▶ [Work task] Looking at the data below, how many lines include the word "sublattice"? Respond with the number only.

-=-=-=-=-

First-principles data

- monoclinic Mg2Cd4S2TeSe3 (space group C2, no. 5): r²SCAN formation energy referenced to the Immm phases of MgCd2SSe2 and MgCd2STe2 7.135 meV atom⁻¹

Calculated properties

formula, symmetry, system, functional, average volume per atom [Å3/atom], experimental value
Ba₂ZrTiO₆, P4/mmm, -, DFT (PBEsol), 14, -
ThCo3, R-3m, -, DFT (PBEsol), 14, -
Ge₂ZrTiO₆, I4mm, -, MACE-MPA-0 (machine-learned potential), 14, -
RuCo₂MnNi₄, P4̄m2, -, DFT (PBEsol), 11, -
MgZnCu, Imma, +2.4% uniaxial strain along [100], SevenNet-l3i5 (machine-learned potential), 16, -
Ga3AlO6, Cm, -, PET-MAD-S 1.6 (machine-learned potential), 10, -
InGa2P3, P3m1, -, DFT (PBEsol), 22, -
Ga₄TeSeS₂, P3m1, +1% equibiaxial strain in (0001), rVV10, 26, -
α-Ti, -, +3% [112̄0] uniaxial strain, PET-OMat-S (machine-learned potential), 18, unstrained Ti (P63/mmc): volume 17.64 Å³/atom (diffraction)
ZnGeN2, R3m, at 10 GPa, PET-MAD-S 1.6 (machine-learned potential), 11, ZnGeN2 (Pna21) at ambient pressure: volume 11.40 Å³/atom (diffraction)
Ta3WC4, R-3m, -1% uniaxial strain along [0001], DFT (PBEsol), 11, -
Pb2FeNbO6, Fm-3m, spins alternating (111) planes, DFT (PBE), 13, -
Ge2Si, C2/m, at 8 GPa, LAK, 21, -
Ga₄InN₅, R3̄m, +0.5% equibiaxial strain in (0001), PET-OMat-S (machine-learned potential), 11, -
wurtzite GaN, P63mc, +3% biaxial strain in the (11-20) plane, SCAN, 12, unstrained GaN (P63mc): volume 11.52 Å³/atom (diffraction)
MgGeO₃, P4mm, at 0.5 gigapascals, PET-OMat-S+D3(BJ) (machine-learned potential), 11, "MgGeO3 (C2/c) at ambient pressure: volume 10.88 Å³/atom (293 K, diffraction)"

Computed values

CaVO₂ (space group R-3m, #166), temperature: 300 K by r²SCAN+U -> lattice thermal conductivity along the a axis 33 W/m-K, phonon thermal conductivity along b 33 W/m-K, lattice thermal conductivity κ_l in the c direction 27 W/m-K
ZnInAlO₄ (space group Cmcm, #63), temperature: 600 K by r2SCAN meta-GGA -> lattice thermal conductivity (k_L) 7.8 W/m-K, lattice thermal conductivity without isotope scattering 7.9 W/m-K, lattice thermal conductivity κ_L for 100 nm grains 5.2 W/m-K, lattice thermal diffusivity 2.4 mm²/s, C_V 3.30 MJ/(m³ K), anharmonic phonon line width in % of frequency (heat-capacity-weighted average) 3.4
MgS₂ (space group Pa-3, #205), temperature: 600 K by r2SCAN meta-GGA -> lattice thermal conductivity (k_L) 5.4 W/m-K, lattice thermal conductivity without isotope scattering 5.5 W/m-K, lattice thermal conductivity κ_L for 100 nm grains 4.4 W/m-K, lattice thermal diffusivity 2.6 mm²/s, C_V 2.11 MJ/(m³ K), anharmonic phonon line width in % of frequency (heat-capacity-weighted average) 3.3
K2Sb4O11 (space group C2/m), at 300 K by r2SCAN meta-GGA -> lattice thermal conductivity along the a axis 0.77 W/m-K, phonon thermal conductivity along b 1.1 W/m-K, lattice thermal conductivity κ_l in the c direction 1.0 W/m-K
IrIn3 (space group Pnma), at 300 K by r2SCAN meta-GGA (remark: metallic, and in good metals electrons carry most of the heat; the lattice part leaves out scattering by electrons, so may be too high) -> lattice thermal conductivity along the a axis 2.0 W/m-K, phonon thermal conductivity along b 2.5 W/m-K, lattice thermal conductivity κ_l in the c direction 1.8 W/m-K
MgFeCrO₄ (space group P4₁22, #91), temperature: 300 K by r²SCAN+U -> lattice thermal conductivity along the a axis 27 W/m-K, phonon thermal conductivity along b 27 W/m-K, lattice thermal conductivity κ_l in the c direction 29 W/m-K
Na₂Cu₂TeO₆ (space group C2/m, #12), temperature: 600 K by r2SCAN meta-GGA -> lattice thermal conductivity (k_L) 3.3 W/m-K, lattice thermal conductivity without isotope scattering 3.3 W/m-K, lattice thermal conductivity κ_L for 100 nm grains 2.7 W/m-K, lattice thermal diffusivity 1.0 mm²/s, C_V 3.16 MJ/(m³ K), anharmonic phonon line width in % of frequency (heat-capacity-weighted average) 4.3
MnPS₃ (space group C2/m, #12), temperature: 600 K by r²SCAN+rVV10 -> lattice thermal conductivity along the a axis 3.3 W/m-K, phonon thermal conductivity along b 3.0 W/m-K, lattice thermal conductivity κ_l in the c direction 1.2 W/m-K
BaCaMgSbAs (space group Cmc2₁, #36), temperature: 600 K by r²SCAN+rVV10 -> lattice thermal conductivity along the a axis 1.2 W/m-K, phonon thermal conductivity along b 0.86 W/m-K, lattice thermal conductivity κ_l in the c direction 1.2 W/m-K
Gd₂GeCl₂ (space group P-3m1, #164), temperature: 600 K by r²SCAN+rVV10 -> lattice thermal conductivity along the a axis 3.9 W/m-K, phonon thermal conductivity along b 3.9 W/m-K, lattice thermal conductivity κ_l in the c direction 0.49 W/m-K
CsTi2Cl7 (space group P2/c), at 300 K by r²SCAN+U+rVV10 -> lattice thermal conductivity (k_L) 0.97 W/m-K, lattice thermal conductivity without isotope scattering 0.98 W/m-K, lattice thermal conductivity κ_L for 100 nm grains 0.80 W/m-K, lattice thermal diffusivity 0.65 mm²/s, C_V 1.49 MJ/(m³ K), anharmonic phonon line width in % of frequency (heat-capacity-weighted average) 2.8
zinc-blende BP (space group F-43m), at 600 K by r2SCAN meta-GGA -> lattice thermal conductivity (k_L) 190 W/m-K, lattice thermal conductivity without isotope scattering 200 W/m-K, lattice thermal conductivity κ_L for 100 nm grains 71 W/m-K, lattice thermal diffusivity 62 mm²/s, C_V 3.03 MJ/(m³ K), anharmonic phonon line width in % of frequency (heat-capacity-weighted average) 0.40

Crystal  Space group  measured  Functional  Result
MgIr8Al7  P4/mmm, No. 123  -  DFT (r2SCAN)  volume per atom 13.5 Å³ per atom
Re4Al7Ge  P3212, No. 153  -  DFT (r2SCAN)  bulk modulus K 198 GPa
ZrO2  P42/nmc  -  a photodiode's simulation (drift-diffusion, with HSE06's gap and AMSET on r²SCAN's bands)  bandwidth (BW) as a photodiode 4.38 GHz; product of 3 dB bandwidth and QE 4.38 GHz; saturation current density J_sat 2870.1 A/cm²; quantum efficiency under 193 nm illumination 100 %
NbMo3N  P4/nmm, No. 129  -  DFT (r2SCAN)  bulk modulus K 290 GPa
LiBa2GaP2Se (118) surface  I-4m2, No. 119  -  DFT (r2SCAN)  surface formation energy 0.59 J m-2
LiCu2Mn6Te9  Pmmn  -  r²SCAN+DMFT at 600 K with no U on the anions and a fixed double counting  visible light transmittance of a 10 nm metal film (DMFT) 54 %; energy gap of the paramagnetic phase in the DMFT optical-response calculation 0.0 eV; DMFT optical spectral weight below 0.5 eV relative to band theory 53 %; α(5000 nm) from DMFT 11.6 per μm; DMFT reflectance at 5000 nm 63 %; DMFT solar absorptance of a flat surface 67 %
K2Zn3SnP4  Cm  -  DFT (r2SCAN)  BTE-calculated LTC along the a axis at room temperature using r2SCAN 1.28 W/(m K); b-axis lattice thermal conductivity at room temperature from the Boltzmann transport equation with r2SCAN 3.10 W/(m K); κL along c at room temperature (r2SCAN-BTE) 2.72 W/(m K); cutoff MFP giving half of the total lattice thermal conductivity at room temperature by the BTE with the r2SCAN meta-GGA 17.4 nm; directionally averaged lattice thermal conductivity κl at room temperature for a monoisotopic composition (Peierls–Boltzmann equation, r2SCAN) 2.31 W/(m K); 4-phonon to total scattering rate ratio for heat-carrying modes (phonon BTE, r2SCAN, 300 K) 22.0 %
ZrNb5InSb  Pmm2, No. 25  -  r²SCAN+rVV10  shear modulus 40 GPa
TlYS4  I4/mcm, No. 140  -  r²SCAN+rVV10  calculated E_gap 1.26 eV
2H-MoSe2  P63/mmc  -  r²SCAN+rVV10  sliding energy barrier 2.75 meV Å⁻²; energy barrier for interlayer sliding at the more resistant gap if two exist 2.75 meV Å⁻²
Fe3Sn  Pm-3m, No. 221  Fe3Sn (P63/mmc): volume 13.98 Å³/atom (diffraction)  DFT (r2SCAN)  volume per atom 14.0 Å³ per atom
Cs7Rb2AuO  Cmcm, No. 63  -  DFT (r2SCAN)  density 2.52 g/cm^3; energy above the convex hull of competing phases 47 meV atom⁻¹; E_coh 1.49 eV per atom; D(EF) 0.70 per eV per atom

First-principles data

| Formula | Space group | System | Theory | Remark | Result |
|---|---|---|---|---|---|
| orthorhombic Pd5Te | Cmmm | neutral v_{Te} center, 36-atom cell, Pd-rich growth conditions | r2SCAN | - | defect formation enthalpy ΔH_f 1.21 eV |
| Ca3MgSO3 | Amm2 | - | mTASK | - | hole effective mass (harmonic mean over directions) 0.804 m0 |
| orthorhombic Zr4GaC2 | Cmcm | - | PBEsol | - | mean density of states in a window of roughly ±0.4 eV centred on E_F 0.515 states/eV per atom |
| cubic Hf2Pd | Fd-3m | neutral v_{Pd} center, 24-atom cell, Pd-rich growth conditions | LDA | doubtful: it includes the strain energy of another functional's geometry | defect formation enthalpy ΔH_f 3.38 eV |
| cubic yttrium sesquioxide | - | Si_{O} center, 1 out of 24 | HSE06 | - | a-axis length 10.67 Å; ⟨d⟩ from the doped site to its 4 NNs 2.509 Å; lattice volume change on a per-atom basis 2.323 % |
| orthorhombic Ga3Al3PAs5 | Pmm2 | neutral v_{Ga} center (next to 3 As and 1 P), calculated in a cell of 24 atoms | LDA | - | calculated maximum gap around the Fermi energy 0.773 eV; calculated electronic gap between occupied and empty levels 0.000 eV |
| BaMgSi | Pnma | (010) surface, 9.5 Å film | HISS+SOC | - | calculated band gap 0.59 eV |
| hexagonal TaRuCo | P6_3/mmc | - | PBEsol | - | a-axis length 4.210 Å; c lattice constant 5.254 Å; mass density 14.04 g/cm3; mean nearest-neighbor separation 2.496 Å; minimum interatomic distance 2.431 Å |
| monoclinic Sc3AlSe4Te2 | C2 | - | rVV10 | doubtful: it includes the strain energy of another functional's geometry | mixing energy relative to Sc2Se2Te and Al2Se2Te in the Immm structure 22.40 meV atom⁻¹ |
| orthorhombic Zr2CuSi4 | Cmcm | (001) slab, 3.7 Å thin film | HSE06 | - | workfunction 4.35 eV |
| double perovskite NaMgLaTeO6 | - | Nb_{Te} center, 1 out of 4 | r2SCAN | - | net spin magnetisation per cell 1 Bohr magnetons; maximum atom-resolved spin moment 0.179 Bohr magnetons |
| monoclinic TiSnS4 | P2_1/c | (001) slab, 9.1 Å thin film | r2SCAN | - | electron affinity 5.12 eV |
| rutile ruthenia | - | Si_{O} center, 1 out of 16 | PBEsol | - | substitution energy 4.78 eV |
| monoclinic Cu2CdGeSe4 (copper cadmium germanium selenide) | Pc | Al_{Cd} center, 1 out of 4 | PBEsol | - | substitution energy -0.08 eV |
| face-centered cubic cobalt metal | - | Hf_{Co} center, with 12.5% hafnium | LDA | - | mean density of states in a window of roughly ±0.4 eV centred on E_F 1.413 states/eV per atom; spin polarization around the Fermi energy -25.69 %; net spin magnetisation per cell 7.815 Bohr magnetons; maximum atom-resolved spin moment 1.332 Bohr magnetons |
| orthorhombic NaAlP2S6 | Fdd2 | As_{S} center (site 2 of 3), 1 out of 24 | r2SCAN | doubtful | calculated maximum gap around the Fermi energy 1.470 eV |
| monoclinic ordered ZnS0.375Te0.625 | Pm | Al_{Zn} center (site 6 of 8), 1 out of 16 | LDA | - | substitution energy 0.66 eV |
| rhombohedral Fe6Ga | R-3m | (0001) slab, 11.4 Å thin film | r2SCAN | - | workfunction 3.73 eV |
| V2MoCr | P4/mmm | - | HSE06 | doubtful: it includes the strain energy of another functional's geometry | enthalpy of formation 0.17 eV/atom |
| trigonal AlInSi2S6 | P312 | - | HSE06+D3 | - | calculated band gap 2.74 eV |
| tetragonal Cs2TiBr5I | I4mm | (100) slab, 3.8 Å thin film | HSE06 | - | surface formation energy 0.09 J/m^2 |
| orthorhombic LaYCo2 | Amm2 | (010) slab, 4.0 Å thin film | PBEsol+DMFT | - | calculated band gap 0.00 eV |
| SiGe | Cm | (010) surface, 3.9 Å film, hydrogen-capped | r2SCAN | - | E_vac − E_VBM 5.14 eV |
| Hf3Zr4VN8 | R-3m | neutral N vacancy (next to 3 Hf and 3 Zr), 32-atom cell, from the pure elements | r2SCAN | - | defect formation enthalpy ΔH_f 3.57 eV |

monolayer MoS2 on a polar monolayer of CuGaP2Se6, 2×2 on 1×1 cells, the polar layer strained to fit, as the polar layer's dipole switches from away from MoS2 to toward it by HSE06 on r²SCAN+rVV10 geometries (remark: not checked against measurements) -> VBO change (MoS2 edge minus polar-layer edge) -0.303 eV, Δ[E_CBM(MoS2) − E_CBM(polar layer)] -0.338 eV, change in the interlayer electrostatic potential offset (mean over MoS2 atoms minus mean over polar-layer atoms) 0.309 V
monolayer SnS2 on a polar monolayer of α-In2Se3-type Ga2S3, 1×1 on 1×1 cells, the polar layer strained to fit, as the polar layer's dipole switches from away from SnS2 to toward it by rev-vdW-DF2 with spin-orbit coupling (remark: not checked against measurements) -> VBO change (SnS2 edge minus polar-layer edge) -1.313 eV, Δ[E_CBM(SnS2) − E_CBM(polar layer)] -1.504 eV, change in the interlayer electrostatic potential offset (mean over SnS2 atoms minus mean over polar-layer atoms) 1.274 V
monolayer PtSe2 on a polar monolayer of α-In2Se3-type Ga2S3, 1×1 on 1×1 cells, the polar layer strained to fit, as the polar layer's dipole switches from away from PtSe2 to toward it by HSE06 on r²SCAN+rVV10 geometries (remark: not checked against measurements) -> VBO change (PtSe2 edge minus polar-layer edge) -1.516 eV, Δ[E_CBM(PtSe2) − E_CBM(polar layer)] -1.588 eV, change in the interlayer electrostatic potential offset (mean over PtSe2 atoms minus mean over polar-layer atoms) 1.494 V
single-layer BN stacked on polar single-layer Al2Se3 with the α-In2Se3 structure, √7×√7 on √3×√3 cells, rotated by 11°, the polar layer strained to fit, as the polar layer's dipole switches from away from BN to toward it by rev-vdW-DF2 with spin-orbit coupling (remark: not checked against measurements) -> VBO change (BN edge minus polar-layer edge) -1.674 eV, change in the interlayer electrostatic potential offset (mean over BN atoms minus mean over polar-layer atoms) 1.659 V
single-layer MoS2 stacked on polar single-layer Ga2S3 with the α-In2Se3 structure, 2×2 on √3×√3 cells, rotated by 30°, the polar layer strained to fit, as the polar layer's dipole switches from away from MoS2 to toward it by rev-vdW-DF2 with spin-orbit coupling (remark: not checked against measurements) -> VBO change (MoS2 edge minus polar-layer edge) -1.308 eV, change in the interlayer electrostatic potential offset (mean over MoS2 atoms minus mean over polar-layer atoms) 1.299 V
monolayer H-MoTe2 on a polar monolayer of CuInP2S6, √3×√3 on 1×1 cells, rotated by 30°, the polar layer strained to fit, as the polar layer's dipole switches from away from H-MoTe2 to toward it by HSE06 on r²SCAN+rVV10 geometries (remark: not checked against measurements) -> change in the valence band offset (H-MoTe2's edge minus the polar layer's) -0.592 eV, change in the conduction band offset (H-MoTe2's edge minus the polar layer's) -0.666 eV, change in the mean electrostatic potential at H-MoTe2's atoms relative to the polar layer's 0.613 V
monolayer MoS2 on a polar monolayer of CuInP2S6, 2×2 on 1×1 cells, the polar layer strained to fit, as the polar layer's dipole switches from away from MoS2 to toward it by rev-vdW-DF2 with spin-orbit coupling (remark: not checked against measurements) -> VBO change (MoS2 edge minus polar-layer edge) -0.367 eV, Δ[E_CBM(MoS2) − E_CBM(polar layer)] -0.449 eV, change in the interlayer electrostatic potential offset (mean over MoS2 atoms minus mean over polar-layer atoms) 0.395 V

Ga2AlSbAs2 in P3m1, No. 156 | PET-OMAD-S (machine-learned potential) (remark: without LO-TO splitting) | top optical phonon: 354 cm⁻¹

Computed values

AlGa3N4(010) [wurtzite (11-20)]/NdAlO3(01-12) interface by r²SCAN+rVV10 → d_min (film–substrate) 1.78 angstrom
DFT results

We ran HSEsol on a (11-20) film of Y2CF2 (about 7 Å thick (on the ordered crystal's own axes), with Sc for the outermost Y) and found that its calculated band gap is 2.49 eV.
First-principles data

A neutral Sc-on-Mg antisite in MgSc2Ru4Al (P4/mmm) (32-atom cell) was studied in r2SCAN, where its mean outward displacement of first-shell atoms from the defect site equals 0.001 Å and its maximum change in position of a host atom equals 0.034 Å.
First-principles data

## ordered Mg0.5Zn0.5O (space group R-3m), Au substituting for Zn (Au_Zn), 6.25% gold-substituted, -1.5% equibiaxial strain in (0001) ∥ cubic {111}
DFT-r2SCAN results
net spin moment of the cell: 1 μB
largest spin moment on one atom: 0.487 μB

## ZrHfO3S (space group Pmm2), neutral Zr interstitial (Zr_i), cell size N_atoms = 24
DFT-PBEsol results
net spin moment of the cell: 0.074 μB
largest spin moment on one atom: 0.011 μB

## hafnium germanate (HfGeO4) (space group Cmmm), neutral Hf vacancy (V_Hf), cell size N_atoms = 48
DFT-r2SCAN results
net spin moment of the cell: 4 μB
largest spin moment on one atom: 0.606 μB

## 3C-carborundum (space group F-43m), neutral interstitial F atom (F_i), cell size N_atoms = 54
DFT-PBE results
remark: doubtful: the moment doesn't fit the electron count, so bands are partly filled on this k-mesh
net spin moment of the cell: 0.778 μB
largest spin moment on one atom: 0.024 μB

## Cd2HgS2Se (space group P3m1), In substituting for Cd (In_Cd) (next to 3 S and 1 Se), 25% In doping
DFT-PBEsol results
remark: doubtful
net spin moment of the cell: 0.000 μB
largest spin moment on one atom: 0.000 μB

## orthorhombic barium titanium oxide, neutral O vacancy (V_O) (next to 1 Ti), cell size N_atoms = 30
revPBE results
remark: doubtful: the moment doesn't fit the electron count, so bands are partly filled on this k-mesh
net spin moment of the cell: 1.114 μB
largest spin moment on one atom: 0.280 μB

## ordered Sn0.25Si0.75C (space group R3m), neutral C interstitial (C_i), cell size N_atoms = 32
DFT-PBE results
remark: doubtful: the moment doesn't fit the electron count, so bands are partly filled on this k-mesh
net spin moment of the cell: 0.767 μB
largest spin moment on one atom: 0.240 μB

## inverse perovskite barium lithium fluoride, neutral Ba vacancy (V_Ba), cell size N_atoms = 40
DFT-r2SCAN results
net spin moment of the cell: 2 μB
largest spin moment on one atom: 0.088 μB

## In2AlP2Sb (space group P3m1), neutral In vacancy (site 1 of 4), 36-atom cell
DFT-r2SCAN results
remark: doubtful: the moment doesn't fit the electron count, so bands are partly filled on this k-mesh
net spin moment of the cell: 0.624 μB
largest spin moment on one atom: 0.106 μB

## ordered Cd0.5Zn0.5O (space group P3m1), neutral Cd vacancy (V_Cd), cell size N_atoms = 36
DFT-PBE results
remark: doubtful: the moment doesn't fit the electron count, so bands are partly filled on this k-mesh
net spin moment of the cell: 1.889 μB
largest spin moment on one atom: 0.268 μB

## ordered Sc0.25Ga0.25Al0.5N (space group P3m1), Zn substituting for Al (Zn_Al) (site 1 of 2), sublattice concentration 1/8
DFT-PBEsol results
net spin moment of the cell: 1 μB
largest spin moment on one atom: 0.252 μB

## lithium hexafluoroniobate (LiNbF6) (space group R-3), Mo substituting for Nb (Mo_Nb), sublattice concentration 1/4
DFT-PBEsol results
net spin moment of the cell: 1 μB
largest spin moment on one atom: 0.806 μB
DFT results

Crystal & Symmetry & System & Theory & Calculated minimum direct band gap [eV] & lab value \\
\hline
YZnAsO & R-3m & (11-20) slab, 5.9 Å film & HSE06 & 1.828 & bulk YZnAsO (P4/nmm): band gap = 1.9 eV (optical) \\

-=-=-=-=-

▶ [Reply to the task] 2